Campsites along the route were fairly easy to find, but this probably had something to do with the frequent deluges that were making the ground almost uncampable. We started off camping near St Andrews, since the trip we had initially planned to Bass Rock was rained off. A short distance from St Andrews is the port of Anstruther, from where the pleasure cruiser May Princess starts her 8km trip to the island.

Again, due to the poor weather, two of our three planned trips were cancelled, but the third trip provided us with good enough weather to get a couple of good shots. It seems that the puffins are relatively ‘tame’, and don’t seem to be frightened by the boat loads of tourists that are landing at regular intervals, but it is still necessary to keep a distance from them and show them respect. As for most of the remainder of the trip, the Nikon 200-400mm F/4G VR lens was invaluable here, and, when used together with my Gitzo 1348 and Markins M10/Wimberley Sidekick head was adequately supported to give me sharp images.
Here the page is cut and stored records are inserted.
{"formula": "SrCo12GePd5Pt12", "sg": "Pmm2", "xc": "ML-r²SCAN, quasi-harmonic to first order", "αV/3 at room temperature (r2SCAN) [×10⁻⁶ K⁻¹]": 11}
{"formula": "MgTe4Zn3", "sg": "P-43m, No. 215", "xc": "ML-r²SCAN, quasi-harmonic to first order", "αV/3 at room temperature (r2SCAN) [×10⁻⁶ K⁻¹]": 8}
{"formula": "Co2P", "sg": "Fm-3m, No. 225", "xc": "ML-DFT-r2SCAN", "orientation-averaged linear expansion coefficient α(300 K) [×10⁻⁶ K⁻¹]": 9}
{"formula": "Ba4Mn2Ta2O11F", "sg": "P42/mmc", "xc": "ML-r²SCAN, quasi-harmonic to first order", "αV/3 at room temperature (r2SCAN) [×10⁻⁶ K⁻¹]": 11}
{"formula": "CeAgO(AsO4)", "sg": "C2/c", "xc": "ML-r²SCAN, quasi-harmonic to first order", "αV/3 at room temperature (r2SCAN) [×10⁻⁶ K⁻¹]": 6}
{"formula": "Ba5In", "sg": "C2/m", "xc": "ML-r²SCAN, quasi-harmonic to first order", "αV/3 at room temperature (r2SCAN) [×10⁻⁶ K⁻¹]": 21}
{"formula": "AlY4Zn3", "sg": "Pmmm, No. 47", "xc": "ML-DFT-r2SCAN", "orientation-averaged linear expansion coefficient α(300 K) [×10⁻⁶ K⁻¹]": 13}
{"formula": "Pb2Dy2O7", "sg": "Fd-3m", "xc": "ML-r²SCAN, quasi-harmonic to first order", "αV/3 at room temperature (r2SCAN) [×10⁻⁶ K⁻¹]": 10}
Estimates, from a fitted model

# ML-estimated elastic modulus [GPa]; ML-estimated Debye temperature [K]; ML-estimated bulk modulus [GPa]
Ca3Se4 is 61 260 45.8
Fe0.05Cr0.95 is 282 610 170
Zr5Al2.48Ge0.52 is 153 350 106
Ti0.6Cr2.4 is 241 540 194
TiC1.2O0.8 is 268 730 212
Co3FeAl2 is 229 500 182
Zr5.064Ru2.464Zn0.4578Al0.0142 is 123 280 139
Ti2Mn3Cu9As7 is 105 280 95
TiCo2SiGeO8 is 172 560 142
YAl2N2 is 244 610 148
Te5Ir (Cmmm) is 60 170 40.8
Ba0.42Ni4Sb10.5Sn1.5 is 110 250 81
Tb3NbO7 (Fm-3m) is 197 440 140
LuZnSi is 148 330 92
Cs2Ge2O5 (Ccc2, no. 37) is 44.0 230 34.4
HfN5NbTaTiZr is 418 560 282
Li5Si3 is 73 550 39.4
V0.4Ti0.6C is 475 880 254
Sc4SnSe7 is 78 270 57
Sm0.1Y0.9Sn5 is 60 200 56
LiLuS2 is 86 300 54
Ta0.22Ti0.5076V0.24Cr0.0324C is 476 760 269
Nb0.6885Ta0.0765B2 is 512 820 261
Ti6AlSiRu4 is 223 450 191
Mo0.33Ru0.67 is 346 440 290
Ta0.8Zr0.2O2 is 228 440 213
LiInWO is 147 300 128
CaMn4Ga8 is 133 350 84
Ba0.92Ni4Sb5.6Sn6.4 is 112 270 85
Pr2Sn0.15Ga4.85 is 117 300 72
Ta2MnV is 192 310 203
Ti3GeSi2 is 237 590 142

ML-r2SCAN meta-GGA gives MnIr₆RuPt₃Rh₃ in Cm, #8 a bulk modulus B0 of 305 GPa.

Within ML-HSE06, antisite Sn on the Mg sublattice (Sn_Mg) in chalcopyrite MgSnP2 (remark: further charges may be stable) is found to have a charge-state transition level (+1/0) referenced to the VBM of 1.7 eV.

cubic Nd3Zn4Si13 [Pm-3n, no. 223] was studied in ML-r2SCAN, where its G equals 38 GPa.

# A fitted model's guesses for known or invented materials

| Compound | Method | Remark | Electron barrier from the first layer into the second [eV] |
|---|---|---|---|
| Al0.625Ga0.375As0.875Sb0.125/In0.0625Al0.4375Ga0.5As0.375P0.625 heterostructure, (001) orientation, at the in-plane lattice constant of GaAs | ML-HSE06 + SOC | this method failed a lab check | -0.1 |
| Cd0.6875Mg0.3125S0.4375Se0.5625/InxAl1−xAs (x = 0.125) heterostructure, (001) orientation, at the in-plane lattice constant of InP | ML-HSE06 + SOC | this method failed a lab check | 0.6 |
| In0.5Ga0.5As0.9375Sb0.0625/In0.5625Al0.4375As0.125P0.875 heterostructure, (001) orientation, at the in-plane lattice constant of Al0.4375Ga0.5625As | ML-HSE06 + SOC | this method failed a lab check | 0.6 |
| Al0.0625Ga0.9375As0.5625Sb0.4375/Hg0.0625Zn0.9375S0.6875Te0.3125 on Zn0.4375Mg0.5625S0.6875Te0.3125(110) | ML-HSE06 + SOC | this method failed a lab check | -0.2 |
| Al0.1875Ga0.8125As/In0.625Al0.375As0.9375P0.0625 on GaAs(001) | ML-HSE06 + SOC | this method failed a lab check | -0.2 |
| Hg0.25Zn0.25Mg0.5Se/Al0.875Ga0.125P0.5625Sb0.4375 heterostructure, (110) orientation, at the in-plane lattice constant of Ge | ML-HSE06 + SOC | this method failed a lab check | 0.3 |
| GaN/In0.0625Al0.5625Ga0.375As0.3125P0.6875 heterostructure, (001) orientation, at the in-plane lattice constant of GaSb | ML-HSE06 + SOC | this method failed a lab check | 0.1 |
| In0.75Ga0.25As0.875Sb0.125/CdxMg1−xS (x = 0.5) heterostructure, (001) orientation, at the in-plane lattice constant of InP | ML-HSE06 + SOC | this method failed a lab check | 0.7 |
| In0.8125Ga0.1875As0.6875P0.3125/GaAs on In0.625Al0.375As(001) | ML-HSE06 + SOC | this method failed a lab check | 0.2 |
| Hg0.125Cd0.6875Mg0.1875Te/Hg0.125Mg0.875Te on CdTe(001) | ML-HSE06 + SOC | this method failed a lab check | 0.6 |
| Zn0.4375Mg0.5625S0.875Se0.125/ZnxCd1−xSe (x = 0.8125) heterostructure, (001) orientation, at the in-plane lattice constant of Ge0.9Sn0.1 | ML-HSE06 + SOC | this method failed a lab check | -0.5 |
| InxAl1−xP (x = 0.6875)/AlxGa1−xAs (x = 0.6875) heterostructure, (110) orientation, at the in-plane lattice constant of GaAs | ML-HSE06 + SOC | this method failed a lab check | 0.1 |
| In0.875Al0.125As0.9375P0.0625/InP on GaSb(110) | ML-HSE06 + SOC | this method failed a lab check | 0.1 |
| GaAs/AlAs1−xSbx (x = 0.5625) heterostructure, (001) orientation, at the in-plane lattice constant of Si0.0625Ge0.9375 | ML-HSE06 + SOC | this method failed a lab check | 0.1 |
| Al0.9375Ga0.0625As0.5625P0.4375/Al0.5Ga0.5As0.75P0.25 heterostructure, (001) orientation, at the in-plane lattice constant of GaAs | ML-HSE06 + SOC | this method failed a lab check | 0.3 |
| In0.125Al0.8125Ga0.0625N/AlxGa1−xN (x = 0.9375) heterostructure, (0001) orientation, at the in-plane lattice constant of GaN | ML-HSE06 + SOC | this method failed a lab check | 0.7 |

cubic Sc-Hf-Pt compound ScHfPt6 [Fm-3m, no. 225] by ML-r2SCAN meta-GGA -> formation energy -1.1 eV per atom
In0.375Ga0.625P/In0.1875Al0.8125As0.5P0.5 on GaAs(001) by ML-HSE06+SOC (remark: this method failed a lab check) -> barrier height for electrons going from In0.375Ga0.625P to In0.1875Al0.8125As0.5P0.5 -0.2 eV
P4/mbm V3B2(100) on C2/m Sc2Si2O7(010) by ML-r2SCAN+rVV10 (remark: this method failed a lab check) -> separation work 2.3 J m-2
Ca4As2O (101)/hafnium disulfide (0001) by ML-r2SCAN+rVV10 with HSE06 band edges -> barrier height for holes going from Ca4As2O to HfS2 1.4 eV
orthorhombic magnesium cadmium mercury selenide (Mg4CdHgSe6) [Imm2, no. 44] by ML-r2SCAN meta-GGA -> high-frequency dielectric constant ε_∞ (r2SCAN) 5.3
MgCdTeSe [R3m], Co on Mg's site, in the growth that favours it most by ML-r2SCAN+rVV10 with HSE06 band edges (remark: further charges may be stable) -> defect formation energy E^f for a mid-gap Fermi level 0.5 eV
tetragonal Mg-Zr-In-Pt compound MgZrInPt9 [P4/mmm, no. 123] by ML-r2SCAN meta-GGA -> free-carrier plasma frequency 4.3 eV
orthorhombic barium manganese oxide (BaMn3O4) [Pmmm, no. 47] by ML-r2SCAN+U -> average electron effective mass 0.4 m₀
Approximate values from a learned model for materials that may not exist (not simulated directly).

ML-r2SCAN+U+rVV10 and PBEsol+U run on tetragonal Mn2WO9 (#98) finished: electronic permittivity = 6.48
ML-r²SCAN run on tetragonal NiPd5 (#123) finished: bulk modulus = 185 GPa
an ML model of a dielectric-dependent hybrid + SOC run on interface of SrHfO3 with Pb0.5Ba0.5HfO3, (001) orientation, at the in-plane lattice constant of BaZr0.75Sn0.25O3 (remark: this method failed a lab check) finished: electron barrier from the first layer into the second = -1.03 eV
ML-r2SCAN with hybrid band edges run on NbYO4/Ge gate stack (remark: a learned potential made the glass; this method failed a lab check) finished: electron barrier = 1.72 eV
ML-r²SCAN run on orthorhombic NiSi3P4 (#25) finished: formation energy = -0.27 eV per atom
ML-r2SCAN with HSE06 band edges run on YH2 on Si(110), with segregated Sn (remark: this method failed a lab check) finished: electron barrier = 0.34 eV
ML-r2SCAN+rVV10 run on 1L-WSSe (Se side down)/V(110) finished: unrelaxed work of separation = 1.49 J/m²
ML-r2SCAN+rVV10 run on amorphous Mg30Ba27Al26Zr17 oxide (remark: a learned potential made the glass) finished: Young's modulus = 82 GPa
ML-r2SCAN with HSE06 band edges run on monoclinic SiS2 (#14), substitutional Cl impurity at the S site (ClS) (remark: further charges may be stable) finished: transition level above valence band (0/-1) = 2.91 eV
ML-r²SCAN run on monoclinic Mg4ZrTi5O16 (#8) finished: hole mass = 3.9 m_e
ML-r2SCAN+rVV10 with HSE06 band edges run on tetragonal Mg2Cd3TeS4 (#119), substitutional P impurity at the S site (PS) (remark: further charges may be stable) finished: transition level above valence band (0/-1) = 0.40 eV
ML-r²SCAN run on crystalline Sc3Mo gate on HfO2 (remark: a learned potential made the glass) finished: unrelaxed work of separation = 4.28 J/m²
ML-r2SCAN+rVV10 run on triclinic SrThBr6 (#2), at 300 K finished: isotopically pure lattice thermal conductivity = 0.55 W/(m K)
ML-r²SCAN run on AlV gate on SiO2 (remark: a learned potential made the glass) finished: unrelaxed work of separation = 0.73 J/m²
an ML model of the study of adsorption in HSE06 (starting from r2SCAN's structures) run on (11-20)-oriented trigonal Hf4Mg2Cu2Si3O16 surface (#144) finished: adsorption energy of F by HSE06 = -1.76 eV
ML-r2SCAN+rVV10 with HSE06 band edges run on P-42_1c Pd4Se(001)/Pm-3m SrTiO3(100) interface (remark: this method failed a lab check) finished: electron barrier = 0.71 eV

Estimates, from a fitted model

ML-estimated band gap energy [eV]
RuS1.805O0.095, 1.4
RbZrN2, 2.2
La2Se1.8S1.2, 2.3
NiBi2PdO6, 1.2
KAsS2, 2.2
YLaBe3Cr6O15, 2.9
YbV2GdO8, 3.6
Cu0.9Li0.1N3, 3.4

Output of a DFT surrogate for known or invented materials (not calculations):

Task: estimate the ML-DD-r2SCANH with spin-orbit coupling result for ordered In₀.₅Ga₀.₅ScO₃ (No. 5).
Answer: E_g^dir − E_g (DD-r2SCANH) 0.074 eV

Q: What does ML-DD-r2SCANH with spin-orbit coupling give for SnScNaSe₄ (No. 82)?
A: The E_g^dir − E_g (DD-r2SCANH) is 0.127 eV.

Task: estimate the ML-DD-r2SCANH with spin-orbit coupling result for Ba3Ga3Bi3Te8Se4 (P-3).
Answer: E_g^dir − E_g (DD-r2SCANH) 0.075 eV

Task: estimate the ML-DD-r2SCANH with spin-orbit coupling result for uranium(VI) oxide (No. 183).
Answer: E_g^dir − E_g (DD-r2SCANH) 0.051 eV

Q: What does ML-DD-r2SCANH with spin-orbit coupling give for V₄Sr₅O₁₅ (No. 164)?
A: The E_g^dir − E_g (DD-r2SCANH) is 0.021 eV.

Task: estimate the ML-DD-r2SCANH with spin-orbit coupling result for Nb₃ScBa₂O₁₁ (No. 5).
Answer: E_g^dir − E_g (DD-r2SCANH) 0.108 eV

Task: estimate the ML-DD-r2SCANH with spin-orbit coupling result for SnCr₂Na₂Se₆ (No. 12).
Answer: E_g^dir − E_g (DD-r2SCANH) 0.252 eV

Task: estimate the ML-DD-r2SCANH with spin-orbit coupling result for TbTlP₂Se₆ (No. 4) (remark: 4f levels left out).
Answer: E_g^dir − E_g (DD-r2SCANH) 0.131 eV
Output of a DFT surrogate for possibly hypothetical materials (not calculations):

[ML-r²SCAN] Au2Hg3P10 [R3m]: hole mass = 0.47 m_e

ML-r²SCAN+rVV10 with HSE06 band edges predicts that the 1L tin disulfide/tantalum nitride (100) interface (remark: this method failed a lab check) has an n-type SBH of 0.34 eV.

ML-r2SCAN predicts that the orthorhombic Al<sub>2</sub>GeO<sub>4</sub>(100) surface (space group Ama2, no. 40) (from the bulk band edges) has a valence band maximum below the vacuum level of 7.06 eV.

ML-r2SCAN predicts that BaZn5 (space group Cmcm) has an electrical resistivity at 300 K of 34.8 micro-ohm cm.

ML-r2SCAN gives the cubic Nb<sub>4</sub>Te<sub>3</sub>(100) surface (space group I-43d, no. 220) a WF of 3.94 eV.

ML-r2SCAN predicts that orthorhombic Ni<sub>2</sub>CaSr<sub>2</sub> (space group Pnma, no. 62) has an estimated bandgap energy of 0.00 eV.

ML-r²SCAN+rVV10 predicts that a-Te<sub>38</sub>S<sub>32</sub>Ge<sub>30</sub> (remark: a learned potential made the glass) has an energy of formation from the elements of -0.10 eV/atom.

an ML model of the study of a defect (r²SCAN, against HSE06's band edges) gives interstitial Li (Li<sub>i</sub>) in monoclinic WSc<sub>2</sub>O<sub>6</sub> (space group P2<sub>1</sub>/c, no. 14) (remark: further charges may be stable) a ΔE<sub>f</sub> of the defect at midgap under optimal growth conditions for its formation of -0.71 eV.

ML-HSE06 predicts that monoclinic Cd<sub>2</sub>Sr<sub>2</sub>As<sub>3</sub> (space group C2/m, no. 12) has an estimated bandgap energy of 0.71 eV.

ML-r2SCAN predicts that orthorhombic Nb<sub>6</sub>CuSi<sub>4</sub>NiMo<sub>2</sub> (space group Immm, no. 71) has an estimated bandgap energy of 0.00 eV.

ML-r2SCAN predicts that the monoclinic RuAlO<sub>4</sub>(11-1) surface (space group P2<sub>1</sub>/c, no. 14) has a valence band maximum below the vacuum level of 6.98 eV.

ML-r²SCAN and HSE06 gives hexagonal Pb<sub>2</sub>PuAcBr<sub>2</sub>F<sub>9</sub> (space group P6<sub>3</sub>/mmc, no. 194) a low-frequency dielectric constant of 23.1.

ML-HSE06 + spin-orbit coupling gives the Al<sub>0.5</sub>Ga<sub>0.5</sub>As<sub>0.25</sub>Sb<sub>0.75</sub>/In<sub>0.5625</sub>Al<sub>0.4375</sub>As heterojunction on a (110) InP substrate (remark: this method failed a lab check) a conduction band lineup (In<sub>0.5625</sub>Al<sub>0.4375</sub>As measured from Al<sub>0.5</sub>Ga<sub>0.5</sub>As<sub>0.25</sub>Sb<sub>0.75</sub>) of -0.44 eV.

There are a number of spots on the island where it is possible to get a good position to shoot the birds, but I found keeping away from the crowds helped in getting better shots.

Our next trip was a couple of days later to Bass Rock. This is a trip organised for photographers by the Scottish Seabird Centre, and although rather pricey at around 80 pounds per person does give some very close up views of around 100000 pairs of Northern Gannets that inhabit this otherwise deserted island.

Landing on the island really depends on good weather and the right tides, as the ‘dock’ is merely a few iron rungs connected to the rock. It is a good idea to rationalise the amount of equipment taken onto the island, as everything needs to be carried to the top of the rock (and Beach Rollys are not welcome here….)

Northern Gannets, feeding on Bass Rock

It is not necessary to have a really long telephoto on Bass Rock, as many good shots (especially flight shots) can be obtained with lenses such as the Nikon 70-200mm F/2.8G VR lens, as shown in the shot above. One thing to watch out for though is ‘messages from above’ as the birds don’t seem to be toilet trained….. your equipment and clothing _will_ get covered in white spots however hard you try to avoid it……

The final destination for our group was the Farne and Staple Islands, back over the English border. Both of these islands belong to the National Trust, and it is worth noting that regardless of which tour operator sails you to the island, you will still need to pay a landing fee of around 4.50 pounds to enter each of the islands. Worth considering joining the National Trust if you are staying a couple of days, as this will pay for itself in the long run.

We camped just outside Seahouses, and used Billy Shiels MBE ferries to get us to and from the islands. There is a photographers trip which takes you to Staple Island in the morning, and then onto Inner Farne in the afternoon for around 25 pounds, and this is worth doing if you want to visit both islands. Note that there are no facilities on Staple, and only a basic toilet on Inner Farne, so any food to be consumed needs to be carried over from the main land.

Puffin on Farne Island

Again, the 200-400mm comes in useful on both of these islands, but nevertheless it is possible to get close to the puffins, especially on Inner Farne where the pathway runs inbetween the puffins’ burrows.

In addition to the puffins, Inner Farne is also home to a flock of arctic terns. Note that the terns will attack people as they disembark from the boat and attempt to walk up onto the island. This is because they are nesting either side of the pathway, and wish to protect their young. The peck from the tern can draw blood, so it is a good idea to wear a hat or carry an umbrella (or, as we did, carry your tripod above your head)

Arctic Tern

The three locations mentioned above definitely give the photographer a number of good opportunities for photographing puffins, terns, guillemots, and shags. With the exception of seasickness tablets and a good pair of walking shoes, there is nothing stopping anyone from taking images such as the ones displayed here.